The Lottery Ticket Hypothesis
Using an analogy from the gambling world, the training of machine learning models is often compared to winning the lottery by buying every possible ticket. But if we know how winning the lottery looks like, couldn’t we be smarter about selecting the tickets?
In machine learning models, training processes produced large neural network structures that are the equivalent to a big bag of lottery tickets. After the initial training, models need to undergo optimization techniques such as pruning that remove unnecessary weights within the network in order reduce the size of the model without sacrificing performance. This is the equivalent of searching for the winning tickets in the bag and getting rid of the rest. Very often, pruning techniques end up producing neural network structures that are 90% smaller than the original. The obvious question the is: if a network can be reduced in size, why do we not train this smaller architecture instead in the interest of making training more efficient as well? Paradoxically, practical experiences in machine learning solutions show that the architectures uncovered by pruning are harder to train from the start, reaching lower accuracy than the original networks.
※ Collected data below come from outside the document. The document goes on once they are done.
Simulation summary

With r2SCAN+rVV10 with HSE06 band edges, we obtain for trigonal B₂O₃(011̄1) covered by cubic BaF₂(110) an Ev(BaF₂) - Ev(B₂O₃) of -0.175 eV and an Ec(BaF₂) - Ec(B₂O₃) of 0.145 eV.
With r2SCAN+rVV10 with HSE06 band edges, we obtain for Fddd Sc2Te3(001) on P-4m2 AlInP2(100) [zincblende (110)] an Ev(Sc₂Te₃) - Ev(AlInP₂) of 0.954 eV and an Ec(Sc₂Te₃) - Ec(AlInP₂) of -0.904 eV.
Calculations on half-Heusler NbFeSb(100) covered by cubic ZnAl₂O₄(100), coincidence cell 2 with r2SCAN+rVV10 with HSE06 band edges yield an Ev(ZnAl₂O₄) - Ev(NbFeSb) of -3.77 eV and an Ec(ZnAl₂O₄) - Ec(NbFeSb) of 1.01 eV.
Calculations on cubic Si(110) covered by rhombohedral NaBiO₃(0001) with r2SCAN+rVV10 with HSE06 band edges yield an Ev(NaBiO₃) - Ev(Si) of -2.61 eV and an Ec(NaBiO₃) - Ec(Si) of -1.09 eV.
Calculations on trigonal Tm₂O₂S(011̄1) covered by tetragonal GeO₂(100) with r2SCAN+rVV10 with HSE06 band edges (remark: 4f levels left out) yield an Ev(GeO₂) - Ev(Tm₂O₂S) of -2.60 eV and an Ec(GeO₂) - Ec(Tm₂O₂S) of -2.98 eV.
With r2SCAN+rVV10 with HSE06 band edges, we obtain for zinc-blende ZnTe(100) covered by SnSe(010) (Cmcm) an Ev(SnSe) - Ev(ZnTe) of -0.0228 eV and an Ec(SnSe) - Ec(ZnTe) of -1.57 eV.
Calculations on R3m MoS2(0001) on Fm-3m ZrO2(111) with r2SCAN+rVV10 with HSE06 band edges yield an Ev(MoS₂) - Ev(ZrO₂) of 2.33 eV and an Ec(MoS₂) - Ec(ZrO₂) of -1.26 eV.
Calculations on cubic TbNiSb(110) covered by TiO₂(110) (P4₂/mnm) with r2SCAN+rVV10 with HSE06 band edges (remark: 4f levels left out) yield an Ev(TiO₂) - Ev(TbNiSb) of -3.12 eV and an Ec(TiO₂) - Ec(TbNiSb) of -0.191 eV.
With r2SCAN+rVV10 with HSE06 band edges, we obtain for rhombohedral B(011̄2) covered by M-LiTa₃O₈(010) an Ev(LiTa₃O₈) - Ev(B) of -3.69 eV and an Ec(LiTa₃O₈) - Ec(B) of -0.835 eV.
Calculations on Pm-3m Ca3SnO(100) on Fm-3m PbTe(100), fit 2 with r2SCAN+rVV10 with HSE06 band edges yield an Ev(Ca₃SnO) - Ev(PbTe) of 1.99 eV and an Ec(Ca₃SnO) - Ec(PbTe) of 1.85 eV.
With r2SCAN+rVV10 with HSE06 band edges, we obtain for Fm-3m Cs2GeF6(111) on 6H SiC(0001)A, fit 2 an Ev(Cs₂GeF₆) - Ev(SiC) of -5.84 eV and an Ec(Cs₂GeF₆) - Ec(SiC) of 0.0366 eV.
With r2SCAN+rVV10 with HSE06 band edges, we obtain for Fm-3m CdF2(110) on I-42d CuGaSe2(110) an Ev(CdF₂) - Ev(CuGaSe₂) of -4.06 eV and an Ec(CdF₂) - Ec(CuGaSe₂) of -0.202 eV.
With r2SCAN+rVV10 with HSE06 band edges, we obtain for cubic Si(111) covered by rhombohedral GeSb₂Te₄(0001), coincidence cell 2 an Ev(GeSb₂Te₄) - Ev(Si) of 0.380 eV and an Ec(GeSb₂Te₄) - Ec(Si) of -0.508 eV.
Calculations on orthorhombic NaAlF₄(010) covered by orthorhombic MoO₃(100) with r2SCAN+rVV10 with HSE06 band edges yield an Ev(MoO₃) - Ev(NaAlF₄) of -0.0242 eV and an Ec(MoO₃) - Ec(NaAlF₄) of -6.11 eV.
Calculations on P4/nmm BiOCl(001) on I4/mmm Ca2ZnN2(001) with r2SCAN+rVV10 with HSE06 band edges yield an Ev(BiOCl) - Ev(Ca₂ZnN₂) of -3.44 eV and an Ec(BiOCl) - Ec(Ca₂ZnN₂) of -1.67 eV.
With r2SCAN+rVV10 with HSE06 band edges, we obtain for tetragonal HfO₂(001) covered by cubic GeTe(110), coincidence cell 2 an Ev(GeTe) - Ev(HfO₂) of 4.47 eV and an Ec(GeTe) - Ec(HfO₂) of -1.55 eV.
With r2SCAN+rVV10 with HSE06 band edges, we obtain for hexagonal PbI₂(0001) [4H polytype] covered by hexagonal AlN(101̄0) an Ev(AlN) - Ev(PbI₂) of 0.187 eV and an Ec(AlN) - Ec(PbI₂) of 3.63 eV.
With r2SCAN+rVV10 with HSE06 band edges, we obtain for trigonal SnSe₂(0001) covered by α-Mg₃Sb₂(0001) an Ev(Mg₃Sb₂) - Ev(SnSe₂) of 1.36 eV and an Ec(Mg₃Sb₂) - Ec(SnSe₂) of 0.611 eV.
With r2SCAN+rVV10 with HSE06 band edges, we obtain for cubic FeS₂(100) covered by TiO₂(112) (I4₁/amd) an Ev(TiO₂) - Ev(FeS₂) of -1.96 eV and an Ec(TiO₂) - Ec(FeS₂) of -0.603 eV.
With r2SCAN+rVV10 with HSE06 band edges, we obtain for β-PbF₂(111) covered by rhombohedral MoS₂(0001) an Ev(MoS₂) - Ev(PbF₂) of 1.68 eV and an Ec(MoS₂) - Ec(PbF₂) of -2.33 eV.
Calculations on P-62m SrP(10-10) on C2/m Gd3BiO3(100) with r2SCAN+rVV10 with HSE06 band edges (remark: 4f levels left out) yield an Ev(SrP) - Ev(Gd₃BiO₃) of -1.02 eV and an Ec(SrP) - Ec(Gd₃BiO₃) of -0.502 eV.
Calculations on P4mm BaTiO3(110) on Cm AlGa3N4(010) [wurtzite (11-20)] with r2SCAN+rVV10 with HSE06 band edges yield an Ev(BaTiO₃) - Ev(AlGa₃N₄) of -2.00 eV and an Ec(BaTiO₃) - Ec(AlGa₃N₄) of -2.45 eV.
With r2SCAN+rVV10 with HSE06 band edges, we obtain for orthorhombic Ba₂ZnAs₂(110) covered by cubic Ar(111) an Ev(Ar) - Ev(Ba₂ZnAs₂) of -8.67 eV and an Ec(Ar) - Ec(Ba₂ZnAs₂) of 0.623 eV.
With r2SCAN+rVV10 with HSE06 band edges, we obtain for hexagonal ZnO(112̄0) covered by cubic Rb₂S(110), coincidence cell 2 an Ev(Rb₂S) - Ev(ZnO) of 1.62 eV and an Ec(Rb₂S) - Ec(ZnO) of 2.06 eV.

DFT results

Within ωB97M-V/SMD//B3LYP-D4, the attack of aqueous HF2⁻, accompanied by NH4⁺, that breaks the Ge–Ge bond of the Ge cluster model GeH2(GeH3)-GeH3 (reactants plus 3 explicit H2O, preformed etchant complex conc. 1 M, direct non-adduct route) (remark: this method missed its lab check; ωB97M-V's barriers for Ge and SiGe are far above those from measured etch rates) is found to have a gas-phase electronic contribution to the activation free energy at 25 °C of 137.9 kJ mol⁻¹, a continuum solvation component of the Gibbs free energy barrier at 25 °C of -41.9 kJ mol⁻¹, a ΔZPE term of the free-energy barrier ΔG‡ at 25 °C of 4.5 kJ mol⁻¹, a thermal correction to ΔH‡ at 25 °C (ZPE not included) of 2.1 kJ mol⁻¹ and a -TΔS term in the Gibbs free energy barrier at 25 °C of 48.6 kJ mol⁻¹.
Within PBE0-D3(BJ)//ωB97X-D3(BJ), the gas-phase dissociative ionization e⁻ + Ta(iPr)Cl4 → Ta(iPr)Cl3⁺ (rearranged) + Cl + 2 e⁻ (remark: not checked against measurements) is found to have a thermodynamic energy threshold E_thr at 0 K of 10.34 eV.
Tetrakis(dimethylamido)molybdenum adsorbed on a full inhibitor layer of acetic acid (bound by AcOH → C2H3O2* + ½ H2; 7.4 per nm²) on clean (110) facet of W (1.48 nm² supercell) was studied in r2SCAN+rVV10 (remark: not checked against measurements), where its molecular adsorption energy (negative if bound) equals -0.55 eV.
layered hexagonal phase of AlN with an erbium cation fraction of 25%, constrained to stay flat (zero pressure, one Al36Er12N48 SQS) was studied in PBEsol (remark: not checked against measurements), where its unit-cell parameter a equals 3.456 Å and its c-axis lattice parameter equals 4.426 Å.
The C_In defect in zinc-blende indium phosphide was studied in DD-RSH-CAM (remark: this method missed its lab check on levels), where its E_ZPL (hole capture, initial charge 0) equals 1.07 eV.
gaseous TaCl5(AsH3) (name: (arsine)pentachlorotantalum) was studied in ωB97M-V//ωB97X-D3(BJ), where its Ta 5d contribution to the orbital occupied by the extra electron at the optimized anion geometry equals 67 %, its Cl 3p contribution to the orbital occupied by the extra electron at the optimized anion geometry equals 25 %, its residual weight of the relaxed anion's extra-electron orbital after projecting out the occupied free-atom shells equals 6 % and its root-mean-square (RMS) radius of the orbital occupied by the extra electron in the geometry-optimized anion equals 1.8 Å.
Within harmonic transition-state theory on optB88-vdW//rev-vdW-DF2, hydrogen abstraction from CH3OH* by acac*, yielding CH3O* and Hacac*, on Mo(110) (Hacac: acetylacetone (enol), acac: acetylacetonate) (remark: the same calculation in rev-vdW-DF2 missed its lab check on barriers; a lower minimum lies just before the saddle) is found to have a base-10 logarithm of the per-site forward rate constant in s⁻¹ at 200 °C and unit coverages of 10.5, a base-10 logarithm of the per-site forward rate constant in s⁻¹ at 300 °C and unit coverages of 10.7 and a base-10 logarithm of the per-site forward rate constant in s⁻¹ at 400 °C and unit coverages of 10.7.
P21/c-phase ZrO2 with 6.25% of cation sites Ga, 6.25% of cation sites Sc and 3.12% of O sites vacant to compensate charge (zero pressure, one Zr28Ga2Sc2O62 SQS) was studied in r2SCAN+rVV10, where its mean Born dynamical charge of Ga equals 3.41 e, its mean Born dynamical charge of Zr equals 5.23 e, its mean Born dynamical charge of Sc equals 3.99 e and its mean Born dynamical charge of O equals -2.60 e.
the gas-phase abstraction pathway from SiCl(CH3)3 + H to Si(CH3)3 + HCl was studied in transition-state theory with Eckart tunneling on CCSD(T)//ωB97X-D3(BJ) (remark: this method's rates of abstraction were about tenfold off measurements), where its log10 of the bimolecular rate constant in cm³/(molecule·s) at 100 °C (high-pressure limit) equals -23.1, its log10 of the bimolecular rate constant in cm³/(molecule·s) at 200 °C (high-pressure limit) equals -20.5, its log10 of the bimolecular rate constant in cm³/(molecule·s) at 300 °C (high-pressure limit) equals -18.7 and its log10 of the bimolecular rate constant in cm³/(molecule·s) at 400 °C (high-pressure limit) equals -17.5.
ZrO2:B (Pca2₁, 12.5% cation-site substitution, 3.12% of O sites vacant for charge balance) (cell relaxed to zero stress, single Zr28B4O62 SQS, all units switched together via the tetragonal structure) was studied in r2SCAN+rVV10 (remark: not checked against measurements; the polar phase is strongly distorted; the tetragonal structure is distorted), where its E_reversed − E_initial (dopants fixed in place) equals 19.6 meV per formula unit and its spontaneous polarization Ps (half the switched charge along c) equals 39.7 μC cm⁻².
the gas-phase dissociative ionization e⁻ + SiBr(OMe)2 → SiBr(OMe)⁺ + OCH3 + 2 e⁻ was studied in r2SCAN-D4//ωB97X-D3(BJ) (remark: not checked against measurements), where its thermodynamic energy threshold E_thr at 0 K equals 11.65 eV.
Within DD-PBE0, N_O in amorphous In-Ga-Zn-O (In:Ga:Zn = 2:1:1) (site: O, original bonds: O–Ga 1.86 Å, O–Ga 1.90 Å, O–In 2.05 Å) (remark: a learned potential made the glass; not checked against measurements, and a related check on crystals missed; one site in one model) is found to have an O vacancy filling energy relative to ½N2 (q = 0 empty, q = -1 filled, EF at the CBM, negative if exothermic) of 0.41 eV and an O vacancy filling energy relative to ½N2 (q = +2 empty, q = -1 filled, EF at the CBM, negative if exothermic) of -0.30 eV.
the reaction Co(EtCp)2(g) + AlI3(g) + 5 H2(g) → CoAl(s) + 7 C2H4(g) + 3/2 I2(g) was studied in ωB97M(2) with measured sublimation enthalpies and rev-vdW-DF2's formation energy of the solid (remark: the same calculation in ωB97M-V missed its lab check), where its enthalpy of reaction at 298 K equals 5.32 eV.
Within ωB97X-D3(BJ), gaseous SiFClBr2⁺ (doublet, cation of: dibromochlorofluorosilane) is found to have a zero-point vibrational energy (ZPVE) of 0.206 eV, an ω_min (harmonic) of 109 cm^-1 and a highest harmonic vibrational frequency of 1018 cm^-1.
A Ga atom (neighbours O at 1.84, 1.87 and 1.87 Å; H at 1.57 Å; nearest metal In at 3.01 Å; 1.57 Å from the defect) at an O vacancy holding one H (charge +1; as H on metal; the missing O was bonded to 2 Ga and 1 Zn; nearest metals Ga at 1.8 Å, Zn at 2.1 Å, Ga at 2.3 Å, Zn at 2.9 Å and In at 3.2 Å) in a-In–Ga–Zn–O with cation ratio In:Ga:Zn = 2:1:2 was studied in HSE06 on r2SCAN geometries (remark: such values missed their lab check; a learned potential made the glass; the sign means little, as η is near 1), where its gallium-71 quadrupolar coupling C_Q equals 13.1 MHz and its asymmetry ηQ of the quadrupole coupling tensor equals 0.95.
A Ga atom (bonded to 4 O at 1.83 to 1.97 Å) in a-In–Ga–Zn–O with cation ratio In:Ga:Zn = 1:1:2 (pristine structure from quench run 5) was studied in HSE06 on r2SCAN geometries (remark: such values missed their lab check; a learned potential made the glass), where its gallium-71 quadrupolar coupling C_Q equals 15.7 MHz.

So you can buy a big bag of tickets and work your way to the winning numbers but the opposite process is too hard. Or so we thought 😉
The main idea behind MIT’s Lottery Ticket Hypothesis is that, consistently, a large neural network will contain a smaller subnetwork that, if trained from the start, will achieve a similar accuracy than the larger structure. Specifically, the research paper outlines the hypothesis as following:
· The Lottery Ticket Hypothesis: A randomly-initialized, dense neural network contains a subnetwork that is initialized such that — when trained in isolation — it can match the test accuracy of the original network after training for at most the same number of iterations.
In the context of the paper, the small subnetwork is often referred to as the winning ticket.